# The Algorithm that Runs the World Can Now Run More of It

The most important algorithm, used for optimizing almost everything, is linear programming. New advances allow linear programming problems to be solved faster using the new commercial parallel simplex solver. comments
By Qi Huangfu, June 13, 2014.

“The algorithm that runs the world” said the cover story of a 2012 issue of the New Scientist Magazine. And yes, it was talking about the simplex algorithm. This topic is back in the news due to a major advance in the speed of the simplex algorithm as delivered by a commercial solution. The algorithm can now solve massive problems much more efficiently, frequently twice as fast as was previously possible.

Frankly, it is optimization that runs the world. By and large, running the modern world requires making many kinds of decisions: governments make decisions to allocate finite resources to advance society; companies make decisions to invest limited capital to generate more profit; and we all make personal decisions to spend our limited time on meaningful activities. This decision-making can take infinite forms. But to a mathematician, all decisions can be represented by mathematical models -- the allocation and limitation of the resources are regarded as variables and constraints, while the outcome is described by an objective function.

With this model ready, the next step is to solve it to optimality by identifying the decision that leads to the best possible outcome. The solution technique is called mathematical programming, or optimization. The simplex algorithm is at the very core of most optimization techniques. You could say the simplex algorithm runs the optimization world. It is either used to directly solve the relatively straightforward linear programming (LP) problems, or applied ubiquitously inside other more complicated optimization techniques.

The simplex algorithm is an iterative algorithm for solving LP problems. The concept of LP can be illustrated by a small two-variable example in Figure 1. Here, we want to maximize a linear function (which could be the profit of investments) within the feasible region given by the linear constraints (which could be limitations of available resources). To solve such a simple example, one can draw its graphic representation and then easily use a pen or pencil to sweep through (pointing to the correct direction) the feasible region, until reaching the optimal extreme point. To solve the same problem using the simplex algorithm, the fundamental idea is still the same. The difference is that, rather than sweep through to the optimal point in a single shot, the simplex algorithm walks along the boundary of the feasible region, moving from one vertex to a more profitable one, until reaching the optimal vertex. Solving the same problem using the simplex algorithm is illustrated in Figure 2. Although it is convenient enough to solve trivial problems (up to 3 variables with a 3 dimensional graph) with pen or pencil, for anything larger than that, we need the simplex algorithm. As a matter of fact, nowadays, LP problems often consist of millions of variables that require an efficient simplex implementation.

While the theory behind the simplex algorithm is relatively simple, how to efficiently implement it in practice is more complex and has long been a major topic for research. Looking back at how the theory evolved since its introduction by George Dantzig in the 1940s,  new ground-breaking research has been published roughly every decade, with the latest one being Hall and McKinnon’s hyper-sparsity algorithm in the first decade of the 21st Century. The simplex world has been relatively quiet since that publication, as if hyper-sparsity was the final brick to the well-polished simplex building.

= EXERCISE GOAL =
Use the article on the simplex algorithm to answer these questions in full sentences.
1. Which magazine ran a 2012 cover story calling it "The algorithm that runs the world"?
2. In the mathematical models of decisions, what describes the outcome?
3. Who introduced the theory behind the simplex algorithm, and in which decade?

= DATA EXCERPT =
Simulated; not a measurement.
{"formula": "WB4", "space_group": "P6_3/mmc", "property": "a first look at the mean thermal expansion and, from orthorhombic up, each axis's", "method": {"name": "quasi-harmonic phonons in a learned potential, starting from the crystal as relaxed in r²SCAN", "program": "the learned potential PET-OMAD", "settings": {"potential": "PET-OMAD"}, "run_in": "PET-OMAD", "by_quantity": ["bulk modulus: PET-OMAD, Reuss's bound at 300 K, on a structure that the potential relaxed and DFT didn't", "Grüneisen parameter: PET-OMAD, quasi-harmonic to first order, on a structure that the potential relaxed and DFT didn't, at 300 K", "heat capacity: PET-OMAD, quasi-harmonic to first order, at constant pressure, on a structure that the potential relaxed and DFT didn't, at 300 K", "linear thermal expansion: PET-OMAD, quasi-harmonic to first order, on a structure that the potential relaxed and DFT didn't, at 300 K; a mean over directions", "mean linear thermal expansion: PET-OMAD, quasi-harmonic to first order, on a structure that the potential relaxed and DFT didn't; a mean over directions"], "in_general": "The potential, not DFT, relaxes the crystal, whose phonons are calculated with it pulled and pushed. Grüneisen's relation gives the expansion, at the volume of 0 K. A potential's phonons can change erratically with strain. Which axis expands most is often wrong. The potential gives the forces and stresses. Our own scripts relax the crystal and take its compliance and force constants by finite differences, phonopy interpolates those, and the scripts sum over the modes.", "caveats": ["The phonons are on a dense mesh, with the crystal pulled and pushed a little. The axes are those of its cell in P6_3/mmc, with a = 2.94 and c = 10.95 Å. The values along them are very unsure: the length of our pulls alone can part two equivalent directions by 10 × 10⁻⁶/K, as it did when hcp Zr was treated as orthorhombic.", "In our test PET-OMAD ranked the axes rightly for only 11 of 22 crystals. It leaves out electrons, spins, defects, melting and other changes of phase, and any anharmonicity beyond the modes' shift with strain.", "This first-order formula was chosen here over the full quasi-harmonic one because it matched measured expansions better, and this crystal may have been among those compared.", "Two compounds called WB₄ have this group. This is the stoichiometric one, made under high pressure, and a model of the usual one, which is about WB₄.₂, is calculated apart."]}, "notes": ["Thermal expansion, quasi-harmonic to first order, in the learned potential PET-OMAD, which learned PBEsol. The potential itself relaxed the crystal, to 8.18 Å³ per atom, and every value here is for that structure, which DFT didn't relax. The phonons are on a dense mesh, with the crystal pulled and pushed a little. The axes are those of its cell in P6_3/mmc, with a = 2.94 and c = 10.95 Å. The values along them are very unsure: the length of our pulls alone can part two equivalent directions by 10 × 10⁻⁶/K, as it did when hcp Zr was treated as orthorhombic. In our test PET-OMAD ranked the axes rightly for only 11 of 22 crystals. It leaves out electrons, spins, defects, melting and other changes of phase, and any anharmonicity beyond the modes' shift with strain."], "structure": {"cell": {"a": 2.951, "c": 10.953}, "sites": [["W", "2c", "1/3", "2/3", 0.25], ["B", "4f", "1/3", "2/3", 0.0458], ["B", "4f", "1/3", "2/3", 0.6112]], "relaxed_in": "r²SCAN", "starting_structure": "a calculated one from the Open Quantum Materials Database"}, "values": {"mean_linear_thermal_expansion_at_300_K_by_a_learned_potential_in_10⁻⁶/K": 5.9, "mean_linear_thermal_expansion_from_300_to_1000_K_by_a_learned_potential_in_10⁻⁶/K": 8.3, "mean_Grüneisen_parameter_at_300_K_by_a_learned_potential": 1.46, "thermal_pressure_coefficient_at_300_K_by_a_learned_potential_in_MPa/K": 4.45, "Reuss_bulk_modulus_at_300_K_by_a_learned_potential_in_GPa": "247.0 (and 259.6 at 0 K without vibrations)", "heat_capacity_at_constant_pressure_at_300_K_by_a_learned_potential_in_J/(K·mol_of_atoms)": 15.3, "thermal_expansion_along_a_at_300_K_by_a_learned_potential_in_10⁻⁶/K": 7.4, "thermal_expansion_along_b_at_300_K_by_a_learned_potential_in_10⁻⁶/K": 7.4, "thermal_expansion_along_c_at_300_K_by_a_learned_potential_in_10⁻⁶/K": 3.0}, "notes_on_the_results": {"notes": ["At 300 K the mean linear coefficient is 5.9 × 10⁻⁶/K: 7.4 across c and 3.0 along c. The mean coefficient is 1.5 at 100 K, 3.9 at 200 K, 7.2 at 400 K, 8.0 at 500 K, 8.7 at 700 K, 9.2 at 1000 K and 9.4 at 1300 K, and averages 8.3 from 300 to 1000 K. The modes and the stiffness are kept as at 0 K, so a real crystal's coefficient usually rises further when hot.", "At 300 K the coefficient is the mean Grüneisen parameter, 1.46, times the heat capacity, 3.05 J/(K cm³), over three times the bulk modulus, 249.4 GPa by Reuss's bound, all at the volume that zero-point motion gives at 0 K. The first two multiply to the thermal pressure coefficient, by which the pressure rises at fixed volume: 4.45 MPa/K.", "The lowest third of the modes, at 261 cm⁻¹ on average and with 59% of their kinetic energy on W, have a Grüneisen parameter of 1.45, and add 2.8 × 10⁻⁶/K to the mean coefficient. For the middle third (549 cm⁻¹, 99% on B) those are 1.41 and 1.8, and for the highest (747 cm⁻¹, 100% on B) 1.55 and 1.3.", "If the cell were held, the thermal pressure would grow by 4.45 across c and 4.42 along c, in MPa/K. The compliances that turn that into strain, at the volume of 0 K, are S₁₁ + S₁₂ = 1.99, S₁₃ = −0.33 and S₃₃ = 1.33 per TPa.", "Zero-point motion changes the static crystal's volume by +1.07%, and warming to 300 K by a further +0.25%. That takes the bulk modulus from the static crystal's 259.6 GPa to 247.0. The heat capacity at 300 K is 15.2 J/(K·mol of atoms) at constant volume, and 15.3 at constant pressure."]}, "run_times": {"this_calculation": ["The learned potential PET-OMAD, relaxation (10 atoms): 8 s on 4 vCPUs (AMD EPYC).", "The learned potential PET-OMAD, relaxation, and quasi-harmonic phonons in supercells (10-atom unit cell): 2.5 min on 4 vCPUs (AMD EPYC).", "Together these used 10 vCPU-minutes."]}}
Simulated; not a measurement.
{"formula": "Al2O3", "space_group": "Pna2_1", "property": "Seebeck coefficient against doping and temperature", "of": {"carriers": "holes"}, "method": {"name": "Boltzmann equation at a constant relaxation time, on r²SCAN's bands with spin–orbit coupling", "program": "The DFT code and BoltzTraP2 26.3.1"}, "notes": ["BoltzTraP2 interpolated the bands from 82 k-points that symmetry leaves distinct, and misses further points near the edges by about 1 meV.", "Each mass is that of one parabolic band with as many holes and the same conductivity or Seebeck coefficient.", "The values without an axis are for grains of all orientations side by side.", "While one sign of carrier conducts, the coefficient depends on how the relaxation time changes with energy, and not on its length. The second set of values has scattering in proportion to the density of states, which in doped crystals missed measurements by more, nearly always falling short, and sometimes had the wrong sign.", "Doping only moves the Fermi level in the static crystal's bands, which is crude at 10²¹ per cm³. Phonon drag and polarons are left out, and whether the crystal can be so doped or so heated isn't calculated.", "The remaining notes are on the crystal's structure and ground state.", "A real form can lie above another if it is made at high pressure or temperature. DFT can also misrank two forms, as r²SCAN puts rutile above anatase, and hcp Co above bcc.", "The gap in r²SCAN is typically 20 to 30% too narrow, by our tests."], "caution": "Some of these results are doubtful; see the notes after them.", "values": {"net_doping_per_cm3": [1e+18, 1e+19, 1e+20, 1e+21], "seebeck_coefficient_microvolt_per_K": {"300 K": [793, 594, 397, 203], "600 K": [843, 644, 446, 246], "900 K": [870, 672, 474, 274]}, "seebeck_coefficient_with_scattering_by_density_of_states_microvolt_per_K": {"300 K": [717, 519, 324, 154], "600 K": [820, 622, 424, 231], "900 K": [876, 677, 479, 284]}, "seebeck_coefficient_by_axis_microvolt_per_K": {"a": {"300 K": [810, 612, 414, 217], "600 K": [837, 639, 440, 239], "900 K": [852, 653, 454, 253]}, "b": {"300 K": [785, 587, 391, 212], "600 K": [868, 670, 471, 274], "900 K": [890, 691, 493, 293]}, "c": {"300 K": [786, 587, 389, 189], "600 K": [830, 632, 433, 234], "900 K": [870, 671, 473, 275]}}, "conductivity_over_relaxation_time_1e18_per_ohm_m_s": {"300 K": [0.0031, 0.031, 0.31, 3.0], "600 K": [0.0022, 0.022, 0.22, 2.1], "900 K": [0.0017, 0.017, 0.17, 1.6]}, "conductivity_over_relaxation_time_by_axis_1e18_per_ohm_m_s": {"a": {"300 K": [0.0027, 0.027, 0.27, 2.7], "600 K": [0.002, 0.02, 0.2, 1.9], "900 K": [0.0015, 0.015, 0.15, 1.4]}, "b": {"300 K": [0.0023, 0.023, 0.22, 2.0], "600 K": [0.0018, 0.018, 0.18, 1.7], "900 K": [0.0015, 0.015, 0.15, 1.5]}, "c": {"300 K": [0.0044, 0.044, 0.44, 4.1], "600 K": [0.0028, 0.028, 0.28, 2.6], "900 K": [0.0021, 0.021, 0.21, 2.0]}}, "fermi_level_below_the_valence_band_top_eV": {"300 K": [-0.17, -0.11, -0.05, 0.01], "600 K": [-0.41, -0.29, -0.17, -0.04], "900 K": [-0.65, -0.48, -0.3, -0.11]}, "conductivity_mass_in_electron_masses": {"300 K": [9.0, 9.0, 9.0, 9.5], "600 K": [13, 13, 13, 13], "900 K": [17, 17, 17, 17]}, "seebeck_mass_in_electron_masses": {"300 K": [10, 10, 10, 9.8], "600 K": [7.5, 7.5, 7.4, 7.1], "900 K": [6.2, 6.2, 6.2, 6.0]}, "highest_power_factor_over_relaxation_time_1e10_W_per_m_K2_s": {"300 K": 12, "600 K": 13, "900 K": 12}, "doping_at_that_power_factor_per_cm3": {"300 K": 1e+21, "600 K": 1e+21, "900 K": 1e+21}, "seebeck_coefficient_at_that_power_factor_microvolt_per_K": {"300 K": 203, "600 K": 246, "900 K": 274}, "gap_of_these_bands_eV": 5.99}, "structure": {"cell": {"a": 4.837, "b": 8.312, "c": 8.937}, "sites": [["Al", "4a", 0.1732, 0.0305, 0], ["Al", "4a", 0.1837, 0.66, 0.0098], ["Al", "4a", 0.1861, 0.346, 0.7881], ["Al", "4a", 0.177, 0.3476, 0.2007], ["O", "4a", 0.0204, 0.8243, 0.1288], ["O", "4a", 0.0216, 0.4881, 0.6353], ["O", "4a", 0.0186, 0.1685, 0.1411], ["O", "4a", 0.1567, 0.6686, 0.3742], ["O", "4a", 0.157, 0.999, 0.4054], ["O", "4a", 0.1567, 0.3388, 0.3997]], "relaxed_in": "r²SCAN", "starting_structure": "a measured one from the Crystallography Open Database"}, "ground_state": {"method": "r²SCAN", "program": "dft", "energy_above_hull_meV_per_atom": 25, "magnetic_order": "none"}, "notes_on_the_results": {"notes": ["The holes are so heavy that they may hop rather than move in bands, which the calculation assumes.", "The bands have a gap of 5.99 eV, against a gap of 5.99 eV without spin–orbit coupling.", "Within 0.3 eV of their top, the valence bands have maxima at Γ (one valley), at Γ (one valley, shared by 2 bands, 0.04 eV lower), at the zone-boundary point k = (0, 0, 0.5) (one valley, 0.09 eV lower), at the zone-boundary point k = (0.5, 0, 0) (one valley, 0.20 eV lower) and further off at other points. Here k is in the reciprocal axes of the conventional cell. Valleys with a barrier of under 15 meV between them count as one.", "The highest power factor is sought among the dopings of 10¹⁷ to 10²¹ per cm³ that give the coefficient the carriers' own sign, and leave the Fermi level within 0.5 eV of the gap. At 300, 600 and 900 K it is still rising at one of those limits.", "The remaining notes are on the crystal's structure and ground state.", "The crystal lies 25 meV per atom above another structure of this formula, a measured one (COD 2300448) in space group R-3c."], "on_the_method": {"known_error": "In our only tests with gaps over 1 eV in r²SCAN, on three oxides and TiCoSb, whose gaps reach 2.2 eV, it fell short of all 14 measured coefficients, typically by a third."}}, "run_times": {"this_property": ["r²SCAN+SOC single point with band energies, 3 runs (40 atoms, 24 k-points): from 44 s (bands at 28 k-points) to 69 s (bands at 49 k-points) on 16 vCPUs (AMD EPYC), summing to 2.6 min.", "BoltzTraP2, band interpolation and Boltzmann transport (40 atoms, 32 bands, 82 irreducible k-points): 7 s on 4 vCPUs (AMD EPYC).", "BoltzTraP2, band interpolation and search for valleys (40 atoms, 32 bands, 82 irreducible k-points): 2 s on 4 vCPUs (AMD EPYC).", "Together these used 43 vCPU-minutes."]}}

= TASK RESULT =
1. The New Scientist Magazine ran that cover story.
2. The outcome is described by an objective function.
3. George Dantzig introduced it in the 1940s.